An all black cover, glossed and a magnet to fingerprints, may not quite isolate this first of The Evermore Trilogy from a shelf. But it does somewhat add intrigue. A saunter towards midnight in a derelict field outside Evermore, reminiscing with stars in boxers and a T-shirt, can bring surprises; Jack Rand knows. He also knows that the powers that summon him are way beyond him. Learned Elites want him aboard a high magnitude experiment…  Perhaps as much as they want Logan Masters, Vance McIntire and his wife, Helen.
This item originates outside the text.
[DFT (r2SCAN)] Sr3MgPtO6 in R-3c: mean longitudinal optical phonon energy = 52 meV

Simulation summary

At the DFT (r2SCAN) level, an O atom (bonded to 2 Ga and 1 Zn; 2.37 Å from the defect) at an O vacancy holding two H (charge +2; as one H on metal and a hydroxyl; the missing O was bonded to 1 In and 2 Ga; nearest metals Ga at 1.7 Å, In at 2.2 Å, Ga at 2.5 Å, Zn at 3.0 Å and Ga at 3.5 Å) in low-density a-InGaZnO$_4$ (ρ = 5.53 g/cm³) (remark: such values missed their lab check; a learned potential made the glass) shows a ¹⁷O C_Q of 4.77 MHz and an electric field gradient asymmetry parameter of 0.81.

And though Karen Smitrovich has a different modus operandi from Jack’s nocturnal stroll (she jogs), her 3.00am run in jeans, no panties, one wallet in the back pocket and a tucked-in gun might quite hurt. But that is of no consequence for she too is to become part of a Creationism project on Fermia, also called Earth. She too is destined as another human subject for a cloning experiment that isolates creative free thinkers for Cosmo realism.
   
  The writing is clean, and Jack Rand has a few surprises. Technowise, overlooking lengthy expositions in the rest of the narration, the book is a dream for sci fi die hards: space invaders; visitors jumping star ship to wander about Earth on clandestine missions; alien clones with close to human physiology; matter-antimatter creatures impossible to kill… The entire concept of the Creationism project, Cosmo reality and the creation of life from pure thought process is rather fascinating. The novel carries fine concepts and has an abundant gamut of technospeak, artefacts and gadgets to add more than a tingle of anticipation or fulfilment to lovers of hard science fiction, who may also be thrilled to encounter an ending set up for a sequel.